▸ ACTION ITEM
Using the transcript below about installing an output transformer and a speaker output jack, answer these questions in full sentences.
1. Which pilot lamp number does Tommy Stumpp give when asked about the jewel lens bulbs?
2. Which two colors of output transformer leads go through one grommet together?
3. On which side does the mounting nut of the speaker output jack go?

▸ TEXT PASSAGE
━━━━

Tommy Stumpp: Cool. So I'm going to feed those through the outside. So I've got my output transformer, lines up right on those pre-drilled holes in the chassis. I'm going to get one of those nuts, then I'm just going to start it so it stays in place. Finger tight is fine for now.

Pete: While you're installing that, we've got another question from Thomas Kutch, "Are the jewel lens bulbs 6.3 volt?"

Tommy Stumpp: Yes. I think they're rated for a range, but they're the #47 pilot lamp, we sell them. And again, so you can see, I'm just finger tightening those and then I'll tighten them the rest of the way down with the screwdriver from the outside. Yeah. So in this kit, the lamp uses the same voltage as the power and preamp tubes for their filaments, their heaters, so it's all going to get wired together.

Pete: And Victory Guitar Shop wants to know, "Is the chassis stainless steel?"

Tommy Stumpp: It is steel, yep. And now, I'm just going to pull those output transformer leads up through the chassis. I have it upside down from the instructions, just so you can have a little better shot on the camera, but your red and blue go through one of those grommets and the yellow goes through the one further from your power transformer over here. So now we've got it looking a lot like the instructions. So now we're going to mount our speaker output jack. We're onto step 16-

Step 16: install the speaker output jack

Pete: All right, that's step 16-

Tommy Stumpp: Yep. So you remember, we mounted the other side of this plug that actually goes to the speaker on episode one. Now, this is the piece that goes in the cabinet that your speaker actually connects to the circuit too. So the mounting nut goes on the outside, everything else on the inside. You'll notice there's mounting holes around this jack. They probably were considering using a different jack at some point for this kit. And they decided to just go with an RCA, which is pretty all right with me. Space is at a premium and a larger jack like a 1/4" jack or something would've taken up a lot more real estate inside the cabinet. So now I've got that mounted, I'm going to make sure that's not too tight because what do I want to do is adjust this tab, which I don't know if you can still see that, Rachel? There's a tab that goes around the outside, that's your ground.

Rachel: Move your fingers [inaudible 00:36:54].

━━━━

▸ AVAILABLE DATA
| Formula | Space group | Case | Theory | Remark | Result |
|---|---|---|---|---|---|
| PaGaAl | F-43m, cubic | (210) face | ML-DFT (r2SCAN) | - | surface energy 1.35 J m⁻² |
| orthorhombic CaMnO₃ (010) covered by SiO₂ (101) (P4₁2₁2) | - | - | ML-r2SCAN+rVV10 with HSE06 band edges | - | VBO (film relative to the substrate) -1.05 eV |
| CuNbS₃ | Pnma, orthorhombic | Cl substituting for S (Cl(S)) | ML-hybrid DFT (HSE06) | further charges may be stable | (+/0) thermodynamic transition level above the valence band edge 0.81 eV |
| AlₓGa₁₋ₓN (x = 0.875)/In₀.₁₂₅Al₀.₂₅Ga₀.₆₂₅N grown on Al₀.₈₁₂₅Ga₀.₁₈₇₅N(0001) | - | - | ML-HSE06 + SOC | this method failed a lab check | CBO (second layer relative to the first layer) -1.31 eV |
| PaHSeBr | R3m, rhombohedral | - | ML-r2SCAN+rVV10 | - | estimated band-gap energy 0.09 eV |
| Sr2LaNbN4 | Pmn21 | - | ML-DFT (r2SCAN) | - | ΔH_f -1.32 eV/atom |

━━━━

▸ ANSWER FOR THIS EXERCISE
1. Tommy Stumpp says they are the #47 pilot lamp.
2. The red and blue leads go through one grommet together.
3. The mounting nut goes on the outside.